According to the London Telegraph this morning....the Brits and the EU have this idea of pushing Frontex up to the major problem of handling all of the refugees and immigration.  The idea being pushed politically....is that one single agency would take over the border episode and there would be one single border within Europe (a shocking suggestion if you think about it).  Frontex would have the sole responsibility of enforcing that border.  Just the sheer number of employees required for the job....would probably get into the tens of thousands.

Added to the new job....Frontex would be given a list of favored and unfavored countries.....thus being the approval or disapproval process "king".  If you met condition A and B, then you got asylum or immigration status.  But, somewhere in this process.....all of the twenty-eight countries in the EU would agree to accept a percentage of refugees.  So if Frontex send four-hundred Syrians to Belgium....they'd have to accept it.  The four-hundred Syrians?  Well, that's a curious thing.....if they preferred Germany, and didn't want Belgium.  Presently....most all Syrians prefer Germany over the other 27 EU members.  

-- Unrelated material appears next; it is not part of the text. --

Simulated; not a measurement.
{"formula": "Cr4Si2O7Cl2", "space_group": "Pc", "property": "Bader charges", "method": {"name": "r²SCAN+U (U = 1 eV on Cr), with Bader's analysis of the density", "program": "our DFT code", "known_error": "In our tests on over 100 crystals, our DFT code's and VASP's mean charges of an element differed by 0.01 e in the median, and by about 0.3 e at most, in perchlorates, where our DFT code's match a calculation with all the electrons."}, "notes": ["Sites are numbered by element in the order of the structure's list, and are given only where an element's atoms differ by 0.05 e or more.", "A Bader charge is not an oxidation state: in a salt it's usually smaller, and in an alloy it also counts how the atoms share the space.", "Our own script averages the atoms' charges, and gives any maximum of the density on a bond between two like atoms of a non-metal or metalloid to those atoms.", "The remaining notes are on the crystal's structure and ground state.", "In our tests on oxides, the gap in r²SCAN with a U missed measured ones by 0.5 eV on average, and was about as often too wide as too narrow.", "r²SCAN+U can choose the wrong magnetic order, or give one to a crystal that really has none."], "caution": "The crystal's structure or ground state is in some doubt; see the notes after the results.", "structure": {"cell": {"a": 6.451, "b": 12.751, "c": 10.4, "beta": 92.67}, "sites": [["Cr", "2a", 0, 0.0364, 0], ["Cr", "2a", 0.0044, 0.2833, 0.4761], ["Cr", "2a", 0.3013, 0.0984, 0.3016], ["Cr", "2a", 0.3829, 0.13, 0.8031], ["Cr", "2a", 0.3477, 0.3591, 0.2814], ["Cr", "2a", 0.4056, 0.3723, 0.7859], ["Cr", "2a", 0.7275, 0.2322, 0.9733], ["Cr", "2a", 0.7399, 0.4591, 0.5887], ["Si", "2a", 0.2346, 0.2589, 0.0458], ["Si", "2a", 0.2463, 0.4951, 0.5275], ["Si", "2a", 0.511, 0.0037, 0.5454], ["Si", "2a", 0.5121, 0.2423, 0.536], ["O", "2a", 0.0289, 0.1962, -0.0014], ["O", "2a", 0.0391, 0.4285, 0.5493], ["O", "2a", 0.2051, 0.3839, 0.0787], ["O", "2a", 0.3063, 0.0246, 0.9457], ["O", "2a", 0.3123, 0.2759, 0.4422], ["O", "2a", 0.3193, 0.4966, 0.3801], ["O", "2a", 0.3313, 0.2185, 0.1835], ["O", "2a", 0.4059, 0.2539, 0.9331], ["O", "2a", 0.4555, -0.0044, 0.1945], ["O", "2a", 0.4344, 0.4546, 0.6244], ["O", "2a", 0.4536, 0.2425, 0.6848], ["O", "2a", 0.5621, 0.1214, 0.4957], ["O", "2a", 0.6975, 0.0751, 0.0134], ["O", "2a", 0.7089, 0.3148, 0.5084], ["Cl", "2a", 0.0081, 0.1118, 0.6647], ["Cl", "2a", 0.7386, 0.3669, 0.1847], ["Cl", "2a", 0.8107, 0.3864, 0.8536], ["Cl", "2a", 0.94, 0.1294, 0.3405]], "relaxed_in": "r²SCAN+U (U = 1 eV on Cr)", "starting_structure": "a calculated one from the Materials Project"}, "values": {"mean_charges_e": {"Cr": 1.47, "Si": 3.33, "O": -1.57, "Cl": -0.76}, "charges_of_unlike_sites_e": {"O1": -1.55, "O2": -1.55, "O3": -1.68, "O4": -1.56, "O5": -1.56, "O6": -1.56, "O7": -1.54, "O8": -1.56, "O9": -1.55, "O10": -1.55, "O11": -1.54, "O12": -1.7, "O13": -1.56, "O14": -1.54, "Cl1": -0.79, "Cl2": -0.76, "Cl3": -0.76, "Cl4": -0.73}, "mean_basin_volumes_Å3": {"Cr": 12.4, "Si": 2.8, "O": 14.5, "Cl": 28.6}}, "ground_state": {"method": "r²SCAN+U", "program": "our DFT code", "energy_above_hull_meV_per_atom": 53, "magnetic_order": "ferrimagnetic"}, "notes_on_the_results": {"notes": ["The remaining notes are on the crystal's structure and ground state.", "The lowest calculated mixture of competing phases rests on the fitted energy of Cr, with which that metal's compounds are usually off by 0.1 eV for each of its atoms, and seldom by over 0.3. Alloys and other metal-rich compounds of Cr are left out in r²SCAN+U, and one of them might lower the mixture."]}, "run_times": {"this_property": ["Our DFT code, r²SCAN+U single point with Bader charges (60 atoms, 48 k-points, spin-polarised): 7.6 min on 16 vCPUs (Intel Xeon)."]}}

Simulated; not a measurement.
{"formula": "MnF4", "space_group": "P2_1/c", "property": "band gap and magnetic moments under pressure", "method": {"name": "r²SCAN+U+rVV10 (U = 1.7 eV on Mn), from cells of slightly less and more volume with the shape and atoms relaxed, at 0 K", "program": "dft", "known_error": "In our tests of r²SCAN on nine mostly stiff crystals without moments, the gap's dE/d ln V was on average 1.0 eV from the measured one and its dE/dP 7 meV per GPa, though a soft crystal's error per GPa can be many times that, and those tests say nothing of a magnet's slopes."}, "notes": ["Its molecules, chains or layers are only weakly bound to one another, so the modulus, and any slope per GPa, is rough.", "The remaining notes are on the crystal's structure and ground state.", "In our tests on five chlorides and bromides, the gap in r²SCAN with a U was up to 1.5 eV too narrow. We have tested no fluoride, whose gap may be several eV too narrow.", "r²SCAN+U+rVV10 can choose the wrong magnetic order, or give one to a crystal that really has none."], "caution": "Some of these results are doubtful; see the notes after them.", "values": {"gap_slope_with_pressure_meV_per_GPa": -8.1, "gap_slope_with_log_volume_eV": 0.2, "least_direct_gap_slope_with_log_volume_eV": 0.17, "log_moment_slope_with_log_volume": 0.04, "hydrostatic_bulk_modulus_GPa": 25.2}, "structure": {"cell": {"a": 5.308, "b": 4.704, "c": 9.39, "beta": 93.54}, "sites": [["Mn", "4e", 0.1422, 0.0254, 0.3706], ["F", "4e", 0.0613, 0.207, 0.2003], ["F", "4e", 0.163, 0.6566, 0.0463], ["F", "4e", 0.2988, 0.1838, 0.9391], ["F", "4e", 0.402, 0.6344, 0.8087]], "relaxed_in": "r²SCAN+U+rVV10 (U = 1.7 eV on Mn)", "starting_structure": "a guess, made by putting other elements into another crystal's structure, and relaxing or resizing it with learned potentials"}, "ground_state": {"method": "r²SCAN+U+rVV10", "program": "dft", "energy_above_hull_meV_per_atom": 17, "band_gap_eV": 2.83, "magnetic_order": "antiferromagnetic"}, "notes_on_the_results": {"notes": ["With 2% less and more volume (steps of 0.02 in ln V), and the shape and atoms relaxed, in the same magnetic order, the pressure changes by +0.55 and −0.46 GPa, which is a bulk modulus of 25.2 GPa. Each 1% of volume changes a by 0.53%, b by 0.38% and c by 0.08%, and the angles too.", "The r²SCAN+U+rVV10 gap changes by −4 meV when squeezed and by +4 meV when stretched, so dE/d ln V is 0.20 eV and dE/dP is −8.1 meV per GPa.", "The least direct gap changes by −3 meV when squeezed and by +3 meV when stretched, so its dE/d ln V is 0.17 eV and its dE/dP is −6.7 meV per GPa.", "The integral of the spin density's size, which is 0.64 μB per atom, changes by −0.08% when squeezed and by +0.07% when stretched, so d ln m/d ln V is 0.04.", "A slope of under 1 eV in the volume is within the method's error, so even its sign is unsure.", "The remaining notes are on the crystal's structure and ground state.", "The crystal's relaxation moved far from the starting structure.", "The crystal lies 17 meV per atom above another structure of this formula, one from the Materials Project in space group I4_1/a."]}, "run_times": {"this_property": ["r²SCAN+U+rVV10 relaxation in a fixed cell, 7 runs (40 atoms, 80 k-points, spin-polarised): from 33 s (2 steps) to 76 s (5 steps) on 16 vCPUs (AMD EPYC), summing to 6.4 min.", "r²SCAN+U+rVV10 single point with band energies, 3 runs (40 atoms, 80 k-points, bands at 32 k-points, spin-polarised): 34 to 45 s each on 16 vCPUs (AMD EPYC), summing to 1.9 min.", "Together these used 2.2 vCPU-hours."]}}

A trouble-some agency job?  Yeah.

The odds of Frontex getting approved for the border job and the handling of refugees (top to bottom)?  I'd say zero chance.  Around a dozen EU countries are concerned over the border issue, and they aren't about to hand this function over to some outsider to arrange.  Where is the control and where are the concerns of the citizens of that country?  Non-existent.....it would all lead back to Brussels and the EU headquarters.

Being forced to handle incoming refugees?  That's a whole different problem and I could see more than twenty EU members saying that they won't participate in a Frontex gimmick solution.  

The Telegraph indicates that discussions will start up in a matter of a week or two at Brussels over this enlarged mission for Frontex......slightly ahead of the mid-October ten-point discussion that Germany intends to push for major changes in the EU structure over immigration and refugees. If Frontex doesn't get some 'lift'.....the potential for failure over the ten points increases.

The one plus if Frontex did take over the bureaucratic approval/disapproval process?  Frontex would hire several thousand new employees....passing the bill to the EU....and speed the process of approval/disapproval from weeks or months....down to a matter of days.  Under a Frontex management scheme....you could get picked up on a Friday and probably have your application stamped final within a week or two.  If disapproved, I could see Frontex having you on a bus within ten days and going back to your homeland.  That by itself.....might be a major improvement.

So, when you hear about the Frontex idea within the new expanding mission....the gimmick is simply to contract out a difficult service to people with simplified priorities and no political interest.  In a perfect world....it might be the best answer.  But the EU isn't that perfect world.

Added note: if you were curious.....there's presently only around 300-to-350 employees of Frontex.  Just to take over the immigration handling part of this....they'd have to hire a minimum of 3,000 employees (my best guess), to reach stage one of this episode.